# Why is every finite subset of an $\aleph_{1}$-free abelian group $M$ contained in a finitely-generated pure subgroup of $M$?

According to 2.3 Theorem (p. 98) from Eklof and Mekler's Almost free modules, an abelian group $$M$$ is $$\aleph_{1}$$-free, that is, all its countable subgroups are abelian free, if and only if $$M$$ is torsion-free and every finite subset of $$M$$ is contained in a finitely-generated pure subgroup of $$M$$ (B is a pure subgroup of $$M$$ if $$M/B$$ is torsion-free). The left to right implication goes as follows.

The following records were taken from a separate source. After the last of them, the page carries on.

Relaxed structures from a DFT study of these cases:
- O in place of one Cu atom in the top plane of the Cu(111) surface
- O in place of one Cu atom 2.1 Å below the Cu(111) surface
- O in place of one Cu atom 4.1 Å below the Cu(111) surface

They can include metastable forms, forms that only their symmetry keeps from distorting, and reference structures, such as a clean host or a free molecule. Many lattices were held, and may come from another functional. Learned potentials proposed many of the starting structures, and made any amorphous part.

A slab (53 Cu and 1 O atoms), relaxed in rev-vdW-DF2 with the first 18 atoms held:
54
Lattice="7.6515 0 0 -3.8258 6.6264 0 0 0 23.9" pbc="T T F"
Cu 0 0 5.5
Cu 2.55 0 5.5
Cu 5.101 0 5.5
Cu -1.275 2.209 5.5
Cu 1.275 2.209 5.5
Cu 3.826 2.209 5.5
Cu -2.55 4.418 5.5
Cu 0 4.418 5.5
Cu 2.55 4.418 5.5
Cu 0 1.472 7.583
Cu 2.551 1.472 7.583
Cu 5.101 1.472 7.583
Cu -1.275 3.681 7.583
Cu 1.275 3.681 7.583
Cu 3.826 3.681 7.583
Cu -2.551 5.89 7.583
Cu 0 5.89 7.583
Cu 2.55 5.89 7.583
Cu 1.268 0.735 9.668
Cu 3.832 0.737 9.669
Cu 6.38 0.739 9.671
Cu -0.002 2.949 9.662
Cu 2.552 2.945 9.666
Cu 5.1 2.948 9.66
Cu -1.276 5.158 9.665
Cu 1.273 5.156 9.668
Cu 3.825 5.155 9.669
Cu 2.552 0.019 11.748
Cu 1.266 2.206 11.74
Cu 3.835 2.211 11.745
Cu -2.551 4.426 11.743
Cu -0.005 4.435 11.739
Cu -1.274 2.218 11.75
Cu 2.547 4.412 11.764
Cu 1.295 6.625 11.766
Cu 3.815 6.613 11.782
Cu -0.023 1.441 13.838
Cu 5.123 1.47 13.835
Cu 2.544 1.55 13.822
Cu -1.27 3.715 13.819
Cu 1.209 3.684 13.798
Cu 3.86 3.685 13.815
Cu -2.515 5.916 13.833
Cu 0.018 5.936 13.817
Cu 2.535 5.821 13.912
Cu 3.77 0.91 15.843
Cu -0.055 2.876 15.844
Cu 1.338 0.845 15.877
Cu 5.157 2.945 15.875
Cu 2.476 3.235 15.885
Cu -1.117 5.195 15.851
Cu 6.321 0.653 15.966
Cu 4.15 5.201 15.997
O 2.265 5.281 16.011

A slab (53 Cu and 1 O atoms), relaxed in rev-vdW-DF2 with the first 18 atoms held:
54
Lattice="7.6515 0 0 -3.8258 6.6264 0 0 0 23.9" pbc="T T F"
Cu 0 0 5.5
Cu 2.55 0 5.5
Cu 5.101 0 5.5
Cu -1.275 2.209 5.5
Cu 1.275 2.209 5.5
Cu 3.826 2.209 5.5
Cu -2.55 4.418 5.5
Cu 0 4.418 5.5
Cu 2.55 4.418 5.5
Cu 0 1.472 7.583
Cu 2.551 1.472 7.583
Cu 5.101 1.472 7.583
Cu -1.275 3.681 7.583
Cu 1.275 3.681 7.583
Cu 3.826 3.681 7.583
Cu -2.551 5.89 7.583
Cu 0 5.89 7.583
Cu 2.55 5.89 7.583
Cu 1.267 0.741 9.678
Cu 3.827 0.735 9.668
Cu 6.376 0.737 9.67
Cu 0 2.944 9.67
Cu 2.549 2.943 9.667
Cu 5.099 2.946 9.659
Cu -1.274 5.152 9.668
Cu 1.271 5.155 9.668
Cu 3.826 5.155 9.667
Cu 3.827 2.204 11.739
Cu -2.548 4.416 11.739
Cu 2.545 0.002 11.751
Cu 1.274 2.222 11.772
Cu 6.373 2.21 11.751
Cu 0.007 4.416 11.76
Cu 2.55 4.416 11.759
Cu 1.277 6.619 11.76
Cu 3.813 6.62 11.771
Cu 0.001 1.472 13.838
Cu 2.549 1.483 13.823
Cu 5.098 1.454 13.829
Cu -1.264 3.688 13.83
Cu 3.859 3.659 13.795
Cu -2.564 5.882 13.823
Cu -0.012 5.893 13.833
Cu 1.267 3.705 13.872
Cu 2.524 5.884 13.872
O 1.995 4.726 15.717
Cu 1.29 0.724 15.888
Cu 3.812 0.751 15.858
Cu 6.387 0.76 15.889
Cu -0.017 2.923 15.89
Cu 2.573 2.884 15.927
Cu 5.129 2.924 15.875
Cu -1.304 5.151 15.858
Cu 3.879 5.158 15.925

A slab (53 Cu and 1 O atoms), relaxed in rev-vdW-DF2 with the first 18 atoms held:
54
Lattice="7.6515 0 0 -3.8258 6.6264 0 0 0 23.9" pbc="T T F"
Cu 0 0 5.5
Cu 2.55 0 5.5
Cu 5.101 0 5.5
Cu -1.275 2.209 5.5
Cu 1.275 2.209 5.5
Cu 3.826 2.209 5.5
Cu -2.55 4.418 5.5
Cu 0 4.418 5.5
Cu 2.55 4.418 5.5
Cu 0 1.472 7.583
Cu 2.551 1.472 7.583
Cu 5.101 1.472 7.583
Cu -1.275 3.681 7.583
Cu 1.275 3.681 7.583
Cu 3.826 3.681 7.583
Cu -2.551 5.89 7.583
Cu 0 5.89 7.583
Cu 2.55 5.89 7.583
Cu 1.269 0.74 9.666
Cu 3.83 0.733 9.663
Cu 6.376 0.736 9.671
Cu 0 2.945 9.671
Cu 2.552 2.949 9.665
Cu 5.103 2.944 9.658
Cu -1.27 5.152 9.663
Cu 1.275 5.153 9.68
Cu 3.824 5.15 9.665
Cu 3.834 2.205 11.732
Cu -2.544 4.411 11.733
Cu -1.27 6.623 11.727
Cu -1.274 2.208 11.756
Cu 1.276 2.222 11.751
Cu -0.002 4.441 11.78
Cu 2.541 4.422 11.767
Cu 1.254 6.617 11.779
Cu 3.816 6.62 11.751
Cu 0.006 1.469 13.821
Cu 2.583 1.509 13.763
Cu 5.123 1.459 13.82
Cu -1.254 3.667 13.82
Cu 1.261 3.702 13.848
Cu 3.841 3.671 13.828
Cu -2.566 5.842 13.764
Cu 2.526 5.892 13.847
O -1.148 6.554 15.02
Cu 6.432 0.726 15.93
Cu 1.186 0.788 15.945
Cu 0.038 2.903 15.931
Cu 5.141 2.922 15.924
Cu 2.576 2.961 15.888
Cu 1.312 5.134 15.892
Cu 3.825 5.125 15.888
Cu 4.046 0.82 15.979
Cu -1.236 4.922 15.977

A slab (53 Cu and 1 O atoms), relaxed in rev-vdW-DF2 with the first 18 atoms held:
54
Lattice="7.6515 0 0 -3.8258 6.6264 0 0 0 23.9" pbc="T T F"
Cu 0 0 5.5
Cu 2.55 0 5.5
Cu 5.101 0 5.5
Cu -1.275 2.209 5.5
Cu 1.275 2.209 5.5
Cu 3.826 2.209 5.5
Cu -2.55 4.418 5.5
Cu 0 4.418 5.5
Cu 2.55 4.418 5.5
Cu 0 1.472 7.583
Cu 2.551 1.472 7.583
Cu 5.101 1.472 7.583
Cu -1.275 3.681 7.583
Cu 1.275 3.681 7.583
Cu 3.826 3.681 7.583
Cu -2.551 5.89 7.583
Cu 0 5.89 7.583
Cu 2.55 5.89 7.583
Cu 1.278 0.737 9.673
Cu 3.826 0.741 9.654
Cu 6.373 0.737 9.673
Cu 2.546 2.945 9.658
Cu 5.106 2.945 9.658
Cu 0 2.952 9.672
Cu -1.273 5.152 9.667
Cu 1.272 5.152 9.667
Cu 3.826 5.153 9.664
Cu 2.523 0.001 11.72
Cu 5.128 0.001 11.72
Cu 3.826 2.251 11.706
Cu -2.545 4.414 11.749
Cu 2.545 4.414 11.749
Cu -1.275 2.221 11.76
Cu 1.274 2.221 11.76
Cu 0 4.414 11.776
Cu 3.826 6.623 11.755
O -0.001 6.561 13.294
Cu 0 1.457 13.849
Cu 2.545 1.452 13.848
Cu 5.106 1.451 13.848
Cu -1.275 3.665 13.838
Cu 1.275 3.666 13.838
Cu 3.826 3.671 13.82
Cu -2.547 5.867 13.832
Cu 2.548 5.867 13.832
Cu 1.286 0.715 15.901
Cu 6.366 0.715 15.901
Cu 2.547 2.935 15.878
Cu 5.104 2.935 15.878
Cu 0 2.952 15.884
Cu -1.255 5.154 15.867
Cu 1.256 5.155 15.867
Cu 3.826 5.152 15.867
Cu 3.826 0.74 15.979

A slab (53 Cu and 1 O atoms), relaxed in rev-vdW-DF2 with the first 18 atoms held:
54
Lattice="7.6515 0 0 -3.8258 6.6264 0 0 0 23.9" pbc="T T F"
Cu 0 0 5.5
Cu 2.55 0 5.5
Cu 5.101 0 5.5
Cu -1.275 2.209 5.5
Cu 1.275 2.209 5.5
Cu 3.826 2.209 5.5
Cu -2.55 4.418 5.5
Cu 0 4.418 5.5
Cu 2.55 4.418 5.5
Cu 0 1.472 7.583
Cu 2.551 1.472 7.583
Cu 5.101 1.472 7.583
Cu -1.275 3.681 7.583
Cu 1.275 3.681 7.583
Cu 3.826 3.681 7.583
Cu -2.551 5.89 7.583
Cu 0 5.89 7.583
Cu 2.55 5.89 7.583
Cu 0.022 2.902 9.626
Cu 5.067 2.925 9.632
Cu -1.301 5.194 9.626
Cu 1.279 0.738 9.668
Cu 3.834 0.738 9.671
Cu 6.365 0.725 9.671
Cu 2.556 2.952 9.671
Cu 1.269 5.15 9.704
Cu 3.81 5.15 9.671
O -0.598 4.073 11.145
Cu 3.841 2.218 11.742
Cu 0.018 0.01 11.757
Cu 2.579 0.013 11.757
Cu 5.121 0.01 11.763
Cu -1.249 2.206 11.763
Cu 1.301 2.226 11.757
Cu -2.54 4.442 11.763
Cu 2.569 4.429 11.763
Cu 0.026 1.491 13.835
Cu 2.573 1.486 13.821
Cu 5.128 1.487 13.821
Cu -1.242 3.7 13.834
Cu 1.292 3.704 13.805
Cu 3.852 3.697 13.822
Cu -2.522 5.904 13.835
Cu 0.028 5.894 13.806
Cu 2.568 5.9 13.83
Cu 1.299 0.75 15.895
Cu 3.851 0.748 15.88
Cu 6.4 0.75 15.886
Cu 0.029 2.961 15.872
Cu 2.573 2.961 15.88
Cu 5.124 2.959 15.878
Cu -1.247 5.171 15.872
Cu 1.296 5.166 15.871
Cu 3.85 5.168 15.886

A slab (53 Cu and 1 O atoms), relaxed in rev-vdW-DF2 with the first 18 atoms held:
54
Lattice="7.6515 0 0 -3.8258 6.6264 0 0 0 23.9" pbc="T T F"
Cu 0 0 5.5
Cu 2.55 0 5.5
Cu 5.101 0 5.5
Cu -1.275 2.209 5.5
Cu 1.275 2.209 5.5
Cu 3.826 2.209 5.5
Cu -2.55 4.418 5.5
Cu 0 4.418 5.5
Cu 2.55 4.418 5.5
Cu 0 1.472 7.583
Cu 2.551 1.472 7.583
Cu 5.101 1.472 7.583
Cu -1.275 3.681 7.583
Cu 1.275 3.681 7.583
Cu 3.826 3.681 7.583
Cu -2.551 5.89 7.583
Cu 0 5.89 7.583
Cu 2.55 5.89 7.583
Cu 1.276 0.735 9.667
Cu 3.827 0.729 9.654
Cu 6.374 0.741 9.673
Cu 2.545 2.949 9.652
Cu 5.108 2.949 9.659
Cu 0.001 2.954 9.667
Cu -1.267 5.15 9.665
Cu 1.269 5.15 9.672
Cu 3.83 5.15 9.673
Cu 5.099 0.001 11.724
Cu -1.27 2.218 11.738
Cu 1.271 2.205 11.714
Cu 3.821 2.209 11.729
Cu -2.535 4.419 11.738
Cu 2.551 4.418 11.718
Cu -1.278 6.623 11.72
Cu 3.82 6.625 11.754
O -0.2 4.38 12.469
Cu -0.041 1.448 13.834
Cu 5.056 1.447 13.81
Cu 2.495 1.463 13.8
Cu 1.227 3.666 13.77
Cu 3.762 3.679 13.807
Cu -2.609 5.89 13.842
Cu -0.052 5.903 13.805
Cu 2.515 5.883 13.82
Cu -1.383 3.635 13.885
Cu 2.484 2.936 15.845
Cu 1.225 0.726 15.89
Cu 3.767 0.721 15.856
Cu 6.324 0.723 15.881
Cu -0.05 2.933 15.892
Cu 5.029 2.924 15.885
Cu -1.328 5.144 15.902
Cu 1.221 5.14 15.865
Cu 3.772 5.141 15.884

$$M$$ is torsion-free since otherwise $$M$$ contains a finite torsion group, and thus cannot be $$\aleph_{1}$$-free. Let $$S$$ be a finite subset of $$M$$. If $$\langle S\rangle_{\ast}$$ is not finitely-generated, then there is a countably generated subgroup $$N$$ of $$\langle S\rangle_{\ast}$$ containing $$S$$ which is not finitely-generated. But then $$N$$ is not free, since it has finite rank but is not finitely-generated. This contradicts the assumption that $$M$$ is $$\aleph_{1}$$-free.

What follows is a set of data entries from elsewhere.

Relaxed structures from a DFT study of NH adsorbed on α-cristobalite SiO2(101) with 2.4 OSiMe3 and 2.4 OH per nm²

They can include metastable forms and reference structures, such as a clean host or a free molecule. Learned potentials proposed many of the starting structures, and made any amorphous part.

A slab (C12H49NO64Si36), relaxed in r2SCAN+rVV10 with the first 40 atoms held:
162
Lattice="12.8567 0 0 -2.0524 12.6918 0 0 0 29" pbc="T T F"
H 7.08 2.814 5
H 3.353 5.987 5
H -0.375 9.16 5
H 8.755 12.333 5
H 1.73 0.184 5.474
H 10.859 3.357 5.474
H 7.132 6.53 5.474
H 3.405 9.703 5.474
O 5.86 1.102 6.332
O 2.133 4.275 6.332
O 11.262 7.448 6.332
O 7.535 10.621 6.332
Si 6.589 2.542 6.355
Si 2.862 5.715 6.355
Si -0.866 8.888 6.355
Si 8.264 12.061 6.355
Si 2.254 0.294 6.843
O 9.267 0.518 6.773
Si 11.383 3.467 6.843
O 5.539 3.691 6.773
Si 7.656 6.64 6.843
O 1.812 6.864 6.773
Si 3.929 9.813 6.843
O 10.941 10.037 6.773
O 0 2.816 6.898
O 9.129 5.989 6.898
O 5.402 9.162 6.898
O 1.675 12.335 6.898
Si 5.232 0.017 7.345
O 2.383 1.84 7.29
Si 1.505 3.19 7.345
O 11.512 5.013 7.29
Si 10.634 6.363 7.345
O 7.785 8.186 7.29
Si 6.907 9.536 7.345
O 4.058 11.358 7.29
O 7.806 2.577 7.414
O 4.078 5.75 7.414
O 0.351 8.923 7.414
O 9.48 12.096 7.414
Si 9.104 1.722 7.834
Si 5.376 4.891 7.847
Si 1.65 8.068 7.841
O 10.411 2.671 7.866
O 6.681 5.844 7.866
O 2.957 9.017 7.865
Si 10.777 11.235 7.854
O -0.774 12.189 7.865
O 5.272 0.63 8.839
O 1.526 3.802 8.848
O 10.668 7.003 8.826
O 6.942 10.159 8.843
O 8.877 1.124 9.309
O 5.178 4.295 9.335
O 1.444 7.485 9.328
O 10.583 10.642 9.345
O 9.583 5.073 10.211
O 5.85 8.238 10.221
Si 4.827 0.198 10.328
O 0.48 1.889 10.293
Si 10.229 6.554 10.311
Si 6.497 9.716 10.331
O 2.098 11.422 10.261
Si 1.109 3.376 10.352
O 11.087 0.577 10.654
O 7.36 3.755 10.748
O 3.625 6.938 10.727
Si 9.592 1.166 10.751
Si 5.856 4.333 10.802
Si 2.126 7.528 10.79
O -0.125 10.096 10.802
Si -1.633 10.671 10.832
O 3.733 1.244 10.885
O 9.119 7.573 10.888
O 5.389 10.734 10.929
O 0 4.387 10.954
O 6.101 0.242 11.315
Si 12.542 0.887 11.29
O 9.682 2.677 11.327
O 2.39 3.442 11.332
Si 8.863 4.068 11.26
O 11.511 6.604 11.282
Si 5.116 7.242 11.267
O 7.746 9.748 11.35
Si 1.373 10.427 11.318
O 5.928 5.851 11.37
O 2.195 9.034 11.383
O -1.562 12.185 11.408
O 8.716 0.25 11.738
O 4.975 3.421 11.797
O 1.251 6.597 11.763
O 10.324 9.754 11.81
Si 5.308 12.069 11.844
Si 3.623 2.534 11.854
Si -0.112 5.731 11.854
Si 8.984 8.852 11.876
O 12.443 1.499 12.789
O 8.91 4.679 12.761
O 5.135 7.87 12.764
O 1.407 11.052 12.816
H 12.062 2.376 12.899
H 8.464 5.515 12.925
H 4.738 8.736 12.903
H 1.053 11.937 12.948
O 3.372 2.014 13.354
O -0.354 5.373 13.399
O 8.727 8.325 13.366
H -0.051 8.431 13.416
O 5.132 11.69 13.396
H 7.587 2.14 13.621
H 11.152 8.117 13.911
H 5.909 1.716 13.96
H 2.991 7.04 14.02
H 3.763 4.962 14.229
C -0.669 8.077 14.245
H 9.85 0.409 14.288
H 6.812 6.059 14.337
H 6.438 9.907 14.331
C 6.924 1.683 14.36
H 0.881 3.592 14.418
H 1.975 8.337 14.646
Si -0.182 6.357 14.75
Si 5.418 12.635 14.748
H 5.162 4.048 14.788
Si 3.133 2.649 14.875
C 2.435 7.381 14.899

$$\langle S\rangle$$ denotes the group generated by $$S$$ and $$\langle S\rangle_{\ast}$$ denotes the pure closure of $$\langle S\rangle$$, that is, the smallest pure subgroup of $$M$$ containing $$\langle S\rangle$$, which has the form $$\{x\in M:nx\in \langle S\rangle \text{ for some } n\in\mathbb{N}\}$$.

What definition of rank are we using to conclude that $$N$$ has finite rank?

• I am currently reading through the same book and am a bit stuck on this part also. I believe that the notion of "rank" that is applicable is the basis number for the group. $S$ is a finite set, so by construction $\langle S \rangle$ is at most countable. And I BELIEVE that the pure-closure of $\langle S \rangle$ is also countable. Which means that because $M$ is $\aleph_1$-free, $\langle S \rangle_*$ is free. I may be misunderstanding this though (hence my reply as a comment). Aug 26, 2020 at 20:47
• The rank of a torsion-free abelian group $A$ is the dimension of the rational vector space $A\otimes_{\mathbb Z}\mathbb Q$. Equivalently, it is the maximum size of a linearly independent (over $\mathbb Z$ or over $\mathbb Q$, they're equivalent) subset of $A$. Aug 26, 2020 at 22:59
• @AndreasBlass, thank you. Could you add this as an answer so I can close de question?
– frch
Aug 27, 2020 at 9:21

The rank of a torsion-free abelian group 𝐴 is the dimension of the rational vector space $$A\otimes_{\mathbb Z}\mathbb Q$$. Equivalently, it is the maximum size of a linearly independent (over ℤ or over ℚ, they're equivalent) subset of 𝐴.